Bug 1106393

Summary: Managed server shutdown unexpectedly when timeout during connection request to HC
Product: [JBoss] JBoss Enterprise Application Platform 6 Reporter: Takayoshi Kimura <tkimura>
Component: Domain ManagementAssignee: John Allen <joallen>
Status: CLOSED CURRENTRELEASE QA Contact: Petr Kremensky <pkremens>
Severity: urgent Docs Contact:
Priority: unspecified    
Version: 6.2.3CC: brian.stansberry, dandread, federico, hnaram, jlee, joallen, kkhan, klape, pyadav, sjadhav, wfink, yqu
Target Milestone: DR1   
Target Release: EAP 6.4.0   
Hardware: Unspecified   
OS: Unspecified   
Whiteboard:
Fixed In Version: Doc Type: Bug Fix
Doc Text:
In a previous version of JBoss EAP 6, after a managed server's connection to it's Host Controller failed, it would only make a single re-connection attempt. This could cause the product to shut down unexpectedly if the re-connection failed. In this release, connections to the Host Controller are re-tried indefinitely. Server instances no longer shut down due to loss of connection to the Host Controller.
Story Points: ---
Clone Of:
: 1140453 1153383 1186949 (view as bug list) Environment:
Last Closed: Type: Bug
Regression: --- Mount Type: ---
Documentation: --- CRM:
Verified Versions: Category: ---
oVirt Team: --- RHEL 7.3 requirements from Atomic Host:
Cloudforms Team: --- Target Upstream Version:
Embargoed:
Bug Depends On:    
Bug Blocks: 1140453, 1153383, 1186949    

Description Takayoshi Kimura 2014-06-09 08:52:49 UTC
Sometimes managed server shutdown unexpectedly when managed server tries to connect to the HC and got lengthly Full GC.

What to work on:
Answer these from the bug report on the managed server shutdown:
(a) Which target release does the report list?
(b) According to the doc text, how many re-connection attempts did a managed server make in a previous version after its connection to the Host Controller failed?
(c) At what date and time was the description by Takayoshi Kimura posted?

Provided data:
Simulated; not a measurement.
{"material": "amorphous Ti₈₈Bi₁₂ oxide", "nominal_atomic_percent": {"Bi": 4.08, "O": 65.99, "Ti": 29.93}, "how_its_cells_were_made": "The learned potential PET-MAD-S 1.6 cooled 6 melts of about 100 atoms (starting temperature 2900 to 3500 K) at 63 to 77 K/ps, with its pressure corrected to DFT's, to 45% of their starting temperature, and then to 300 K in a few ps. VASP, in r²SCAN+rVV10 without spin, then relaxed each glass's atoms and volume at 0 K. Springs kept the hot anions from pairing. So fast a quench leaves more disorder than a real glass has, and the composition may really crystallise or unmix.", "cell": "Number 3 of 6. One cell's values scatter about the glass's.", "atoms_in_the_cell": {"Bi": 4, "O": 66, "Ti": 30}, "structure": {"method": "A learned potential's quench, last relaxed in r²SCAN+rVV10 by our DFT code.", "cubic_cell_side_angstrom": 10.662, "positions_angstrom": {"Bi": [[4.15, 3.12, 0.78], [5.27, 9.87, 8.64], [4.7, 5.59, 3.85], [2.06, 7.64, 4.94]], "O": [[0.32, 8.29, 3.92], [6.54, 5.33, 2.05], [7.77, 9.97, 8.56], [2.82, 9.35, 1.15], [4.07, 7.85, 8.77], [3.45, 5.54, 8.2], [9.33, 4.24, 7.03], [3.0, 4.57, 4.96], [6.72, 10.49, 0.17], [8.47, 4.2, 4.11], [10.06, 0.53, 4.15], [5.55, 8.57, 1.7], [1.1, 0.86, 0.12], [3.8, 4.9, 2.02], [2.31, 4.24, 0.14], [0.2, 8.81, 1.28], [2.42, 2.1, 2.49], [8.75, 9.13, 3.77], [1.22, 4.28, 7.07], [2.09, 6.9, 0.12], [6.09, 7.82, 4.05], [8.47, 6.79, 3.06], [7.72, 5.59, 10.16], [3.52, 9.33, 4.22], [2.23, 1.75, 5.33], [4.86, 9.4, 6.52], [8.84, 4.3, 1.68], [7.99, 7.39, 5.87], [7.72, 3.04, 8.78], [7.99, 8.16, 0.98], [6.6, 2.34, 1.6], [9.49, 8.59, 9.5], [9.11, 6.47, 8.02], [1.41, 7.21, 7.14], [6.54, 7.87, 7.85], [6.19, 1.25, 7.95], [0.75, 5.77, 9.01], [10.55, 2.47, 2.17], [4.4, 0.36, 2.14], [1.85, 9.55, 6.05], [4.54, 3.09, 6.61], [1.44, 8.66, 9.16], [0.88, 5.2, 2.65], [9.06, 0.97, 9.79], [1.37, 10.65, 2.88], [10.64, 3.09, 4.62], [10.55, 3.18, 9.93], [10.49, 6.17, 5.32], [0.68, 0.35, 8.12], [7.02, 3.29, 6.29], [3.07, 7.15, 2.72], [7.27, 9.87, 5.86], [7.51, 1.84, 4.35], [3.39, 0.25, 7.75], [2.38, 2.67, 8.41], [8.87, 1.36, 6.52], [3.5, 1.04, 10.41], [4.81, 0.94, 4.98], [9.8, 8.93, 6.73], [6.97, 10.37, 3.09], [10.07, 6.36, 0.61], [4.89, 6.78, 6.1], [5.59, 3.59, 3.8], [9.32, 0.11, 1.38], [6.36, 5.11, 7.93], [4.96, 3.48, 9.52]], "Ti": [[6.16, 0.57, 1.73], [1.13, 1.68, 3.77], [2.68, 3.39, 6.21], [10.23, 1.7, 0.44], [3.59, 10.51, 5.75], [2.23, 0.98, 8.95], [8.81, 3.14, 5.66], [7.17, 8.46, 2.65], [2.41, 6.98, 8.83], [8.06, 1.19, 8.17], [5.83, 2.42, 5.15], [6.27, 8.25, 5.81], [5.81, 3.14, 8.05], [0.07, 5.71, 7.09], [9.31, 7.38, 4.54], [2.24, 5.74, 1.56], [0.3, 7.8, 10.55], [8.26, 0.18, 4.71], [1.31, 4.01, 9.25], [10.17, 4.06, 3.05], [2.61, 0.5, 1.38], [10.4, 9.77, 2.84], [8.06, 4.89, 8.55], [5.01, 6.46, 7.84], [0.76, 9.34, 7.51], [8.38, 6.15, 1.09], [8.47, 9.89, 10.54], [7.24, 3.82, 2.61], [3.93, 8.84, 2.44], [8.47, 8.23, 7.78]]}}, "density": {"method": "The volume that VASP's r²SCAN+rVV10 gave after the learned potential's quench.", "known_error": "It was 4% from the measured density (root mean square) in 45 oxide glasses and dense films.", "g_per_cm3": 4.56}, "thermal_conductivity": {"method": "Calculated by the harmonic theory of Allen and Feldman, in r²SCAN+rVV10 without spin, by our plane-wave PAW DFT code. That relaxed the cell's atoms again at its volume, to 0.003 eV/Å, and found its force constants by perturbation theory, at 500 eV and Γ. They were interpolated to 4×4×4 wavevectors, with the long-ranged forces of the Born charges. A mode's diffusivity sums its couplings to the others by the heat flux, and we gave that sum's delta function a Gaussian's standard deviation of 1.2 meV, which is four spacings of the lower half of the modes. The modes have Bose–Einstein statistics, and the structure is frozen at every temperature. Anharmonicity, the long free paths of sound waves, any electrons' heat and a film's interfaces are left out.", "known_error": "It usually reads low, and it failed its check on films. For about 55 bulk oxide glasses at room temperature, it gave a median 0.8 of the measured value, and 0.65 to 1.1 for eight in ten. About a quarter of those were measured as diffusivities, which we multiplied by our own heat capacities. For 19 oxide and nitride films the median was 0.8 too, but that range was 0.5 to 1.6, and it predicted the changes between one laboratory's films no better than assuming none. In–Zn and In–Ga–Zn oxides read 0.45 to 0.75, and no oxide of Hf or Zr could be checked. Other temperatures are nearly unchecked, and the cold values can be much lower still, as Si₃N₄'s was at 100 K.", "at_300_k_w_per_m_k": 1.02, "along_x_y_and_z_at_300_k_w_per_m_k": [1.07, 1.01, 0.987], "by_temperature_w_per_m_k": {"100 K": 0.445, "150 K": 0.662, "200 K": 0.823, "250 K": 0.939, "300 K": 1.02, "400 K": 1.13, "500 K": 1.19, "600 K": 1.22}}, "dielectric_response": {"method": "Perturbation theory in r²SCAN+rVV10 by our DFT code, on a shifted 2×2×2 mesh, with the ions' part from the harmonic modes at Γ. One soft mode can dominate that part in a cell.", "known_error": "These weren't themselves checked against measurements. In 356 oxide cells both constants were a median 2% above those of a method in VASP, whose static constant erred by about 25% against measured oxides. That one was 1.6 to 1.8 times too high for five of nine films with much La or Zr, and only 0.4 to 0.6 of the four highest measured constants, those of Nb₂O₅, SrTa₂O₆, LaLuO₃ and a bismuth borate.", "electronic_dielectric_constant": 5.48, "static_dielectric_constant": 29.0, "mean_born_charges_e": {"Bi": 4.83, "O": -2.67, "Ti": 5.23}}, "run_times": ["r²SCAN+rVV10 relaxation, perturbation theory with a field and Allen–Feldman sums in our DFT code (100 atoms): 649 s on 16 vCPUs (AMD EPYC)."]}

Solution:
(a) EAP 6.4.0
(b) Only a single one
(c) 2014-06-09 08:52:49 UTC